By DEBORAH KOLBEN, Staff Reporter of the Sun | April 28, 2006

A judge has shot down a Queens mother's attempt to get the state to pay for her children to attend private school until the city's public schools begin offering her children a "sound basic" education guaranteed under the state constitution.

A retired corrections officer who is the mother of five adopted children, Dianne Payne, sued the state, claiming that until Albany comes through with billions of additional education dollars ordered by the courts, she was owed the money the city spends on each student, about $13,000 a year, to send two of her children to private school.

"I think the entire system is just letting our children down," Ms. Payne said yesterday.

She originally tried to piggyback on a more than decade-old education funding lawsuit known as the Campaign for Fiscal Equity.

The lawsuit was started by a coalition of parent and advocacy groups in 1993, and culminated last year when a state supreme court judge, Leland DeGrasse, ordered New York State to spend at least $5.6 billion more a year in operating costs for New York City schools.

Judge DeGrasse, who is also the judge in the equity case, refused to hear that motion. She filed a separate lawsuit that Justice DeGrasse dismissed last week.

In the court papers made public yesterday, Justice DeGrasse ruled that violations of the education article of the constitution did not allow for "private causes of action."

"We are trying to draw attention to the concept that there are other ways of improving education other than only spending more money, although we're certainly not opposed to spending more money," the attorney for Ms. Payne, Eric Grannis, said.

He plans to appeal the decision and said he is optimistic that the courts could come through with the tuition.

Ms. Payne, whose children range in age from 11 to 16, pays roughly $12,000 a year to send her two oldest children to Christ the King, a parochial school in Queens.

The funds she wants are for the two youngest children to go to a private nonsectarian school. She is not asking for vouchers because she wants to avoid the separation of church and state issue that would likely arise.

Her daughter, Daquasia, attends seventh grade at I.S. 192 and her son, Rayshawn, attends fifth grade at P.S. 134 in Queens.

Until this year, they were both enrolled at Holy Trinity Community School, but Ms. Payne pulled them out because she could no longer afford the tuition.

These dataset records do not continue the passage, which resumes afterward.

First-principles data

non-SCC DFTB+LJ (tight binding) run on 4H diamond (C) (P6_3/mmc, no. 194), (0001) surface plane, film thickness: 16.5 Å, termination: H finished: theoretical band gap = 7.80 eV; vs expt.: bulk C (phase not stated): band gap = 5.48 eV (0 K, indirect)
DFT (LDA) run on KLaTi2O6 (I-42m), (100) surface, 5.5 Å film finished: IP = 5.33 eV
DFT-PBEsol run on monoclinic Pt4SiGe3 (Pm, no. 6), neutral vacant Pt site (Va_{Pt}) (site 3 of 4), 32-site supercell finished: density of states within about 0.4 eV of the Fermi energy = 0.282 states/eV per atom
DFT-PBEsol run on Ge3N4 (I-43d), neutral N vacancy, 28-atom cell finished: mean outward NN displacement Δr around the defect = -0.093 angstrom, displacement d_max of the most displaced host atom = 0.128 angstrom
revPBE run on trigonal Cd2SSe (P3m1, no. 156), neutral vacant S site (Va_{S}) (site 1 of 2), 32-site supercell finished: theoretical E_LUMO − E_HOMO = 1.321 eV
DFT-PBEsol run on Fe3N (P6322), neutral C interstitial, 24-atom cell finished: displacement d_max of the most displaced host atom = 0.077 angstrom
revTPSS run on trigonal ZrSeTe (P3m1, no. 156), neutral Se-on-Zr antisite (Se_{Zr}), 27-atom supercell, elemental reference states (remark: doubtful: it includes the strain energy of another functional's geometry) finished: defect formation energy = 3.98 eV
PBE+D3 run on cubic KRb3Cd4Cl12 (Im-3m, no. 229) (remark: doubtful: it includes the strain energy of another functional's geometry) finished: enthalpy of mixing ΔH_mix from the Pm-3m end members RbCdCl3 and KCdCl3 = -0.044 meV per atom
DFT-PBEsol run on V2RuCoGe2 (Pmn21), (100) surface, 3.8 Å film finished: surface energy per unit area = 1.98 J/m2
DFT-PBEsol run on LiMnAs (P4/nmm) finished: a-axis length = 4.063 angstrom, c lattice constant = 6.035 angstrom; vs expt.: a = 4.255, c = 6.164 Å (tetragonal, 293 K, powder XRD)
DFT-PBE run on trigonal Ge3Sn (P3m1, no. 156), Al-on-Ge substitution (Al_{Ge}) (next to 1 Ge and 3 Sn), 1-in-27 replacement finished: density of states within about 0.4 eV of the Fermi energy = 0.135 states/eV per atom
PET-OMat-S (machine-learned potential) run on rhombohedral Ga4AlAs5 (R3m, no. 160) finished: Debye characteristic temperature from elastic data = 328.1 K
DFT-PBEsol run on monoclinic Na6ZnGe2 (010) (C2/m, no. 12), t_film = 10.4 Å finished: density of states within about 0.2 eV of the Fermi energy = 0.214 states/eV per atom
DFT-PBE run on VO2(R), (100) surface plane, t_film = 11.3 Å finished: density of states within about 0.2 eV of the Fermi energy = 0.443 states/eV per atom, spin polarization ratio near the Fermi energy = 92.42 %, maximum atom-resolved spin moment = 1.290 Bohr magnetons
SevenNet-l3i5 (machine-learned potential) run on hexagonal HfNbC2 (P-6m2, no. 187) finished: c44 = 145.7 GPa, VRH Poisson's ratio = 0.294, polycrystalline longitudinal sound velocity = 6.799 km/s, transverse sound velocity v_t of the polycrystalline aggregate = 3.675 km/s, Debye characteristic temperature from elastic data = 534.2 K
DFT-PBE run on cubic Rh (Fm-3m, no. 225), neutral interstitial N (N_{i}), 27-site supercell finished: density of states within about 0.4 eV of the Fermi energy = 1.334 states/eV per atom
PBE+D3 run on SnS2, neutral S vacancy in a sheet, 36-atom cell (remark: doubtful) finished: CBM depth below vacuum = 5.38 eV
DFT-PBEsol run on orthorhombic TiWSi4 (110) (F222, no. 22), t_film = 4.0 Å finished: WF = 4.29 eV
PET-MAD-S 1.6 (machine-learned potential) run on Pd5CdAs (P4/mmm), neutral Cd-on-As antisite, 28-atom cell, from the pure elements finished: defect formation energy = 1.91 eV
DFT-PBEsol run on tetragonal CsRbO (I-4m2, no. 119), neutral vacant Rb site (Va_{Rb}), biaxially strained by -0.5% in the (001) plane, cell of 24 atoms finished: mean outward NN displacement Δr around the defect = 0.150 angstrom, displacement d_max of the most displaced host atom = 0.278 angstrom
Stillinger-Weber (force field) run on Mo3WS4Se4, two-dimensional crystal (remark: doubtful: the cell and its end members may not have kept one structure) finished: E_mix (reference: WSSe and MoSSe sheets of the same type) = 0.047 meV per atom
HSE03 run on trigonal Ge3SSeTe (P3m1, no. 156), two-dimensional crystal, 2 ML (remark: doubtful) finished: WF = 6.23 eV
DFT (r2SCAN) run on L12 Fe3Pt (111) (Pm-3m, no. 221), t_film = 8.6 Å finished: magnetic moment = 2.37 Bohr magnetons per atom
PW91 run on IrCuAl2 (Pmmm), Si substituting for Al, under -3% of biaxial strain in the (100) plane, 6.25% Si finished: density of states within about 0.4 eV of the Fermi energy = 0.336 states/eV per atom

crystal, space group, case, method, remark, result
monoclinic NiAg2Cu3, "P2/m, No. 10", -, DFT (r2SCAN), -, a 4.454 angstrom; lattice parameter b 2.737 angstrom; cell parameter along the c axis 6.553 angstrom; mass density 9.741 g/cm3; mean nearest-neighbor separation 2.527 angstrom; conventional unit-cell parameter β 96.99 °
cubic Pt3Rh, "Pm-3m, No. 221", -, MS0, -, calculated band gap 0.0 eV
tetragonal ordered Cs0.5K0.5MgSb0.25As0.75, "I4mm, No. 107", -0.75% (001) biaxial strain, DFT (PBEsol), -, strain energy per atom 0.548 meV/atom; average in-plane stress (tensile positive) -0.393 GPa
cubic CoPdAs, "F-43m, No. 216", -, PET-OMat-S (machine-learned potential), -, atomic volume 15 A^3/atom
monoclinic Au2CdGeS3Te, "Cm, No. 8", -, DFT (r2SCAN), -, atomic volume 25 A^3/atom
trigonal YAgTe2, "P-3m1, No. 164", -, DFT (r2SCAN), without LO-TO splitting, top zone-centre optical mode 179 cm^-1
Ti2WAl3, Cmmm, -, rev-vdW-DF2, -, DOS within ~0.2 eV of E_F 0.677 states/eV per atom
rhombohedral CoWF6, "R-3, No. 148", -, DFT (PBEsol), without LO-TO splitting, top zone-centre optical mode 578 cm^-1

DFT results

Formula, Symmetry, System, Method, Result
Ta4Mo, R-3m, +1.5% uniaxial strain along [11-20], SevenNet-l3i5 (machine-learned potential), cell volume per atom 18 Å3/atom
TaMoRhPt, #47, -, PET-OMat-S (machine-learned potential), K0 242 GPa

Computed values

crystal; symmetry; case; method; remark; result; experimental value
TiTaCr₄; F4̄3m; -; DFT (PBEsol); -; density of states within about 0.2 eV of the Fermi level 0.633 states/eV per atom; -
ordered Sr₀.₅Ca₀.₅ScPO; Pm; -; DFT (PBEsol); -; static dielectric constant 12.7; -
Cd₆SeTe₅; P3m1; -; r²SCAN0; -; computed smallest direct gap 2.207 eV; -
beta-LiAl; Fd-3m; +2.25% biaxial strain in the (110) plane; BLYP; -; volume 17.2 Å³/atom; -
ScPtNiSn; F4̄3m; -; DFT (PBEsol); -; bulk modulus 154 GPa; -
NbB₃; R3̄m; -; r²SCAN+SOC; -; density of states within about 0.2 eV of the Fermi level 0.388 states/eV per atom; -
SnGe3; R3m; +1% biaxial strain in the (0001) plane; DFT (r2SCAN); -; strain normal to the (0001) plane -0.397 %; -
Pb₂HgSn₃Se₆; C2/m; -; hybrid DFT (HSE06); -; computed smallest direct gap 0.712 eV; -
Nb₄VMo; P3̄m1; -; DFT (r2SCAN); -; resistivity at 300 K 27.6 μΩ cm; -
Ge₄O₂SBr₂; C2/m; -; MACE-MPA-0 (machine-learned potential); without LO-TO splitting; highest zone-center phonon 482 cm-1; -
Li₅Se; P6̄2m; at the lattice parameters of Ag₅Se; WC; -; computed band gap 0.00 eV; -
Te₄AsP₃Se₂; Cm; -; optPBE-vdW; -; computed band gap 0.24 eV; -
fluorite-type BaF₂; -; +1.6% equibiaxial strain in (110), other strain components zero; GW (G0W0@r²SCAN); -; computed smallest direct gap 9.806 eV; unstrained BaF2 (Fm-3m): smallest direct gap = 11.0 eV (far-UV reflectance)
β-SrCN₂; -; +1.8% shear, axes [112̄0] and [0001]; MN12-SX; -; computed band gap 3.59 eV; -
TaPt₅; Cmmm; external pressure of 4 GPa; DFT (r2SCAN); -; volume 15.3 Å³/atom; -
Hf₂Ir₂BiSb; P4̄m2; -; DFT (PBEsol); -; lowest optical phonon at the zone centre (negative if imaginary) 92.77 cm⁻¹; -
Pt₂Cu₃; R3̄m; biaxial ε∥ = -1.2%, (0001) plane; hybrid DFT (HSE06); -; computed band gap 0.00 eV; -
Ca₂Pb₃Bi₂O₂; P4̄m2; -; vdW-DF-cx; -; "density of states within about 0.2 eV of the Fermi level 0.058 states/eV per atom; shear modulus (Hill average) 19.59 GPa; Young's modulus (Hill average) 52.24 GPa; elastic constant C11 89.35 GPa; elastic constant C12 52.98 GPa; elastic constant C13 36.93 GPa"; -
Ga4AlBN6; R3; at 8 GPa; hybrid DFT (HSE06); without LO-TO splitting; highest zone-center phonon 840 cm-1; -
AuIn3As2Te2; P-4m2; -; DFT (r2SCAN); without LO-TO splitting; highest zone-center phonon 207 cm-1; -
CaLa₂VO₆; R3̄; -; PBEsol+U; -; largest spin moment on one atom 0.946 μB; -
SrCdAg₅; I4̄m2; -; DFT (PBEsol); -; lowest optical phonon at the zone centre (negative if imaginary) 64.49 cm⁻¹; -
ordered CaSn₀.₅Si₀.₅As₂; I4̄; -; r²SCAN+SOC; doubtful: it includes the strain energy of another functional's geometry; formation energy -0.65 eV/atom; -
ordered MgSn₀.₅Ge₀.₅O₃; C2/m; -; DFT (r2SCAN); -; highest zone-centre vibration of the computed cell 715.0 cm⁻¹; -
Ca4SeTe3; Cmmm; -3% uniaxial strain along [010]; hybrid DFT (HSE06); -; computed smallest direct gap 2.255 eV; -
CsNO₃; R32; -; DFT (LDA); without LO-TO splitting; highest zone-center phonon 1396 cm-1; -
ScCdNi₄; F4̄3m; -2% [001] uniaxial strain; MACE-MPA-0 (machine-learned potential); without LO-TO splitting; highest zone-center phonon 283 cm-1; -
CaPtSiN; P4/nmm; -; DFT (r2SCAN); -; "density 7.224 g/cm³; mean distance to the nearest neighbour 2.019 Å; lattice constant a 3.860 Å; lattice constant c 8.554 Å; mean distance from the Pt site to its 4 nearest neighbours 2.423 Å"; -
PbHg₃TeSe₃; Cm; -; evGW0@r²SCAN; -; computed band gap 1.52 eV; -
rhombohedral KNbO3; R3m; -1% biaxial strain in the (11-20) plane; DFT (PBEsol); -; "energy relative to the unstrained cell 2.068 meV/atom; mean in-plane stress, positive in tension -2.624 GPa"; -
ScAgZnAl; F4̄3m; -; DFT (r2SCAN); -; formation energy -0.35 eV/atom; -
Re₃Se₄Te₂; P3̄m1; -; PBEsol+SOC; -; magnetic moment 0.22 μB/atom; -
{"compound": "orthorhombic Ni₂Se₃", "space_group": "Pbcn", "method": "r²SCAN+rVV10", "shear modulus [GPa]": 43, "tensile modulus [GPa]": 113}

Mr. Grannis, a commercial litigator with an office on Fifth Avenue, helped start two charter schools, including Bronx Preparatory, one of the first charter schools in the city. He is married to the executive director of the Harlem Success Charter School, Eva Moskowitz, who until January served as the chairwoman of City Council's Committee on Education.

He met Ms. Payne when he walked into a meeting in Queens late last year and said he was looking for somebody who was willing to become the Rosa Parks of education.

"Legally, we go onto the appeal," Ms. Payne said yesterday when asked about her case being dismissed. "Personally, I don't understand: Since when did education not become an individual issue?"